TASK GOAL |
In the passage on estimating the real location of an object, what kind of correspondence is said to exist between the real object point and the image point? Please answer in a few words.

TEXT SEGMENT |
········

To estimate the real location, (x₀,y₀), ${\hat{θ}}_{0}$ and r̂₀ are estimated using the linear relationship between the real object range within the view angle and the image frame. That is, for a given set of ( ${\hat{θ}}_{0}$ , ${\hat{r}}_{0}$ ), there is one-to-one correspondence between the real object point and the image point. When a point image is captured at (J, k') on the image centre frame, the real object position, 8₀ and r₀ can be estimated as follows, as illustrated in Fig. 3:

${\hat{r}}_{0} = \frac{z_{c c d}}{\cos (\frac{π}{2} - θ_{P} + \frac{k^{'}}{P_{y}} θ_{r y})}$ (2)

$\overset{\land}{θ_{0}} = \frac{j^{'}}{P_{x}} θ_{r x}$ (3)

········

SOURCE MATERIAL |
Simulation summary

| Crystal | Space group | System | Functional | Remark | Result | measured |
|---|---|---|---|---|---|---|
| Ga$_{2}$AlPO$_{7}$ | Cm | - | GGA-PBEsol | - | mean atomic volume 10.8 Å³/atom | - |
| InPdPt | C2/m | - | GGA-PBEsol | - | lowest zone-centre optic mode frequency (negative when imaginary) 74.09 1/cm; λ$_{ep}$ 0.177; average distance an electron travels between collisions at 300 K 18.19 nm | - |
| GaCuNb$_{4}$ | I422 | - | r2SCAN-L | - | mean atomic volume 16.6 Å³/atom | - |
| La$_{5}$C | R-3m | - | rVV10 | - | DOS within ~0.2 eV of E$_{F}$ 1.267 states/eV per atom | - |
| TiCaN$_{2}$ | I-42d | - | HSE06+BSE | - | exciton binding energy (lowest direct state) 0.325 eV; lowest dipole-allowed exciton energy 3.498 eV; refractive index at 589 nm including excitonic effects 2.773 | - |
| strontium dioxide (SrO$_{2}$) | Cmcm | -3% uniaxial strain along [100] | r²SCAN | - | lattice parameter a 4.995 angstrom; unit cell dimension b 8.446 angstrom; lattice parameter c 4.896 angstrom; calculated density 3.847 g/cm^3; average nearest-neighbour interatomic distance 1.833 angstrom; min. O–1NN distance 1.498 angstrom | unstrained SrO2 (tetragonal, I4/mmm): density 4.7 g/cm³ |
| GeSiN$_{2}$O | Cm | - | GGA-PBEsol | - | mean atomic volume 12.9 Å³/atom | - |
| Ba4MgSn | P4/mmm | - | r²SCAN | - | lowest zone-centre optic mode frequency (negative when imaginary) 23.32 1/cm | - |
| Pt$_{5}$CdP | P4/mmm | - | r2SCAN+SOC | - | DOS within ~0.2 eV of E$_{F}$ 0.428 states/eV per atom | - |
| MgHgZn2Se4 | R3m | - | HSE | - | theoretical band gap E$_{g}$ 1.32 eV | - |
| CuAg$_{2}$KO$_{2}$ | I4/mmm | - | r²SCAN | - | formation energy from the elements -0.48 eV per atom | - |
| Zn$_{4}$CdSe$_{5}$ | I-4m2 | - | HSE | - | calculated density 5.266 g/cm^3; average nearest-neighbour interatomic distance 2.491 angstrom; lattice parameter a 4.082 angstrom; lattice parameter c 29.10 angstrom; mean bond length between the Cd site and its 4 nearest neighbours 2.634 angstrom | - |
| Mg2PtAg | Cmmm | - | HSE | - | G$_{H}$ 32.46 GPa; modulus of elasticity (Hill average) 87.38 GPa; Poisson's ratio ν$_{H}$ in the Hill approximation 0.346; aggregate compressional wave velocity V$_{P}$ 3.976 km/s; speed of sound (shear waves, polycrystal) 1.928 km/s; θ$_{D}$^el 252.3 K | - |
| Al$_{4}$V$_{4}$Nb$_{3}$Ta | Pmm2 | +0.5% biaxial strain in the (001) plane | r²SCAN | - | lattice parameter a 4.958 angstrom; unit cell dimension b 5.156 angstrom; lattice parameter c 7.327 angstrom; calculated density 6.838 g/cm^3; average nearest-neighbour interatomic distance 2.657 angstrom; min. Al–1NN distance 2.558 angstrom | - |
| plumbous chloride (PbCl$_{2}$) | P2$_{1}$/m | +1.5% biaxial strain in the (100) plane | vdW-DF2 | - | mean atomic volume 32.5 Å³/atom | unstrained PbCl2 (Pnma): volume 25.91 Å³/atom (diffraction) |
| TiZrGe$_{2}$Sb$_{2}$ | P4mm | - | BEEF-vdW | - | DOS within ~0.2 eV of E$_{F}$ 0.424 states/eV per atom | - |
| Ru$_{2}$ZrHfSb$_{2}$ | P-4m2 | +2.4% uniaxial strain along [110] | LAK | - | mean atomic volume 21.8 Å³/atom | - |
| GaAuZr$_{2}$ | P4/mmm | - | HSE | doubtful: it includes the strain energy of another functional's geometry | formation energy from the elements -0.55 eV per atom | - |
| TiSc | P-6m2 | 3 + 3 superlattice | r²SCAN | - | DOS within ~0.4 eV of E$_{F}$ 1.055 states/eV per atom; spin polarisation in the vicinity of the Fermi level -4.96 %; maximum site-projected spin moment 0.563 μB | - |
| SiSn | P-6m2 | - | SCAN0 | doubtful: the cell may not be fully relaxed | theoretical minimum direct band gap 1.478 eV | - |
| CuNiSr$_{2}$P$_{2}$ | P-6m2 | - | GGA-PBEsol | - | formation energy from the elements -0.88 eV per atom | - |
| In$_{2}$ScGaN$_{4}$ | C2/m | - | GGA-PBEsol | - | lowest zone-centre optic mode frequency (negative when imaginary) 94.72 1/cm | - |
| Sn$_{4}$CuPd$_{2}$ | R-3m | at 3 GPa | PET-OMAD-S (machine-learned potential) | - | mean atomic volume 19.8 Å³/atom | - |
| CaMg | Pm-3m | on the lattice of CaZn | r²SCAN | - | theoretical band gap E$_{g}$ 0.00 eV | - |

GGA-PBEsol predicts that a sheet of BiSbSeTe2 (+1.5% biaxial strain in its plane) has an energy relative to the unstrained cell of 3.324 meV/atom and a mean in-plane stress, positive in tension of 1.126 N/m. optB88-vdW predicts that Hf2Se5TeZr in Cm (+1.5% biaxial strain in the (100) plane) has an energy relative to the unstrained cell of 2.164 meV/atom and a mean in-plane stress, positive in tension of 0.899 GPa. GGA-PBE predicts that Hf3NbO8 in P2/m (+3% uniaxial strain along [010]) has an energy relative to the unstrained cell of 11.02 meV/atom and a uniaxial stress, positive in tension of 9.349 GPa. SevenNet-0 (machine-learned potential) gives NaLaHf2O6 in I-42m (-1% biaxial strain in the (110) plane) an energy relative to the unstrained cell of 3.010 meV/atom and a mean in-plane stress, positive in tension of -3.648 GPa. revPBE+D3(BJ) predicts that ordered NaBr0.25Cl0.75 in Pm-3m (+4.5% biaxial strain in the (001) plane) has an energy relative to the unstrained cell of 17.21 meV/atom and a mean in-plane stress, positive in tension of 2.358 GPa. GFN1-xTB (tight binding) predicts that C3Ti4 in R3m (+2% uniaxial strain along [0001], other dimensions held) has an energy relative to the unstrained cell of 5.520 meV/atom and a uniaxial stress, positive in tension of 7.544 GPa. PET-OMat-S (machine-learned potential) predicts that zinc blende aluminum arsenide (-3% biaxial strain in the (001) plane) has an energy relative to the unstrained cell of 15.19 meV/atom and a mean in-plane stress, positive in tension of -3.532 GPa. PET-MAD-S 1.6 (machine-learned potential) predicts that HfN2W in P-6m2 (-1.6% uniaxial strain along [0001]) has an energy relative to the unstrained cell of 4.478 meV/atom and a uniaxial stress, positive in tension of -8.285 GPa. LDA gives O6Si2Sn in C2 (+2% uniaxial strain along [100]) an energy relative to the unstrained cell of 0.523 meV/atom and a uniaxial stress, positive in tension of 0.709 GPa. LDA gives rock salt cadmium telluride (+1% biaxial strain in the (001) plane, other dimensions held) (remark: doubtful: it includes the strain energy of another functional's geometry) an energy relative to the unstrained cell of 7.517 meV/atom. GGA-PBEsol predicts that Hf2N4TiZr in P2/m (+2% biaxial strain in the (100) plane) (remark: doubtful) has an energy relative to the unstrained cell of 13.17 meV/atom. GGA-PBE gives zinc blende Si0.5Ge0.5 (+0.8% biaxial strain in the (110) plane) an energy relative to the unstrained cell of 1.499 meV/atom and a mean in-plane stress, positive in tension of 1.355 GPa. PET-OMat-S (machine-learned potential) predicts that HfNbO4 in P-4m2 (+1.5% uniaxial strain along [100], other dimensions held) has an energy relative to the unstrained cell of 2.690 meV/atom and a uniaxial stress, positive in tension of 5.099 GPa. SevenNet-0+D3(BJ) (machine-learned potential) gives silicon dioxide (SiO2) in P6322 (+2.4% biaxial strain in the (10-10) plane) an energy relative to the unstrained cell of 10.22 meV/atom and a mean in-plane stress, positive in tension of 4.294 GPa. MACE-MPA-0 (machine-learned potential) gives ordered Sn0.25Ge0.75Te in C2/m (-3.6% uniaxial strain along [100]) an energy relative to the unstrained cell of 4.651 meV/atom and a uniaxial stress, positive in tension of -1.413 GPa. GGA-PBEsol gives O6Pb2SnTi in P4mm (-1.5% biaxial strain in the (001) plane) an energy relative to the unstrained cell of 4.204 meV/atom and a mean in-plane stress, positive in tension of -3.160 GPa. PET-OMat-S (machine-learned potential) gives PdPt2Te3 in Cmc21 (+2% biaxial strain in the (001) plane) an energy relative to the unstrained cell of 6.945 meV/atom and a mean in-plane stress, positive in tension of 2.399 GPa. GFN1-xTB (tight binding) predicts that In3Ga2AlN6 in Cm (+3.6% shear strain between [001] and [010]) has an energy relative to the unstrained cell of 2.114 meV/atom and a shear stress of 1.269 GPa. PET-MAD-S 1.6 (machine-learned potential) gives W3MoGeSi7 in Cm (+2.4% biaxial strain in the (001) plane) an energy relative to the unstrained cell of 21.07 meV/atom and a mean in-plane stress, positive in tension of 10.02 GPa. MACE-MPA-0 (machine-learned potential) gives ordered Mg0.375Zn0.625O in Pm (+1% uniaxial strain along [001]) an energy relative to the unstrained cell of 0.414 meV/atom and a uniaxial stress, positive in tension of 1.085 GPa. MACE-MPA-0 (machine-learned potential) predicts that TaNb2W3C5 in Cm (+2% biaxial strain in the (010) plane, other dimensions held) has an energy relative to the unstrained cell of 16.60 meV/atom and a mean in-plane stress, positive in tension of 10.66 GPa. PET-OMAD-S (machine-learned potential) gives C2TiV in R-3m (+1.12% shear strain between [1-100] and [0001]) an energy relative to the unstrained cell of 0.695 meV/atom and a shear stress of 2.171 GPa. AM05 predicts that CdCs2I6Sn in P4/m (-0.75% biaxial strain in the (100) plane) (remark: doubtful: it includes the strain energy of another functional's geometry) has an energy relative to the unstrained cell of -1.027 meV/atom. PET-MAD-S 1.6 (machine-learned potential) predicts that In3Ga3Al2N8 in Cm (-1.5% biaxial strain in the (100) plane) has an energy relative to the unstrained cell of 6.408 meV/atom and a mean in-plane stress, positive in tension of -5.624 GPa. GGA-PBEsol predicts that Sr3HfTiO7 in I4mm (-2.4% biaxial strain in the (001) plane) has an energy relative to the unstrained cell of 17.39 meV/atom and a mean in-plane stress, positive in tension of -8.754 GPa. SevenNet-0 (machine-learned potential) gives CoLi2Mn3O8 in R3m (+1% biaxial strain in the (0001) plane, other dimensions held) an energy relative to the unstrained cell of 1.630 meV/atom and a mean in-plane stress, positive in tension of 2.497 GPa. SevenNet-l3i5 (machine-learned potential) predicts that brookite TiO2 in Pbca (-0.5% uniaxial strain along [010]) has an energy relative to the unstrained cell of 0.141 meV/atom and a uniaxial stress, positive in tension of -0.832 GPa. GGA-PBE gives GeSiSn in Cm (+1.6% biaxial strain in the (100) plane) an energy relative to the unstrained cell of 5.251 meV/atom and a mean in-plane stress, positive in tension of 1.948 GPa. PET-OMAD-S (machine-learned potential) predicts that CNNbV in P4/mmm (-2.4% biaxial strain in the (001) plane) has an energy relative to the unstrained cell of 27.62 meV/atom and a mean in-plane stress, positive in tension of -20.53 GPa. PBE+D3(BJ) predicts that CuPt-ordered GaAlAs2 in R3m (-1.5% uniaxial strain along [1-100]) has an energy relative to the unstrained cell of 1.757 meV/atom and a uniaxial stress, positive in tension of -1.640 GPa. LDA predicts that fluorite cadmium(II) fluoride in Fm-3m (+0.8% biaxial strain in the (111) plane) has an energy relative to the unstrained cell of 0.607 meV/atom and a mean in-plane stress, positive in tension of 0.946 GPa. SevenNet-0 (machine-learned potential) predicts that O6RuSr2Zr in I4/m (+2.4% uniaxial strain along [100]) has an energy relative to the unstrained cell of 3.490 meV/atom and a uniaxial stress, positive in tension of 3.494 GPa.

········

RESULT OF THE EXERCISE |
One-to-one correspondence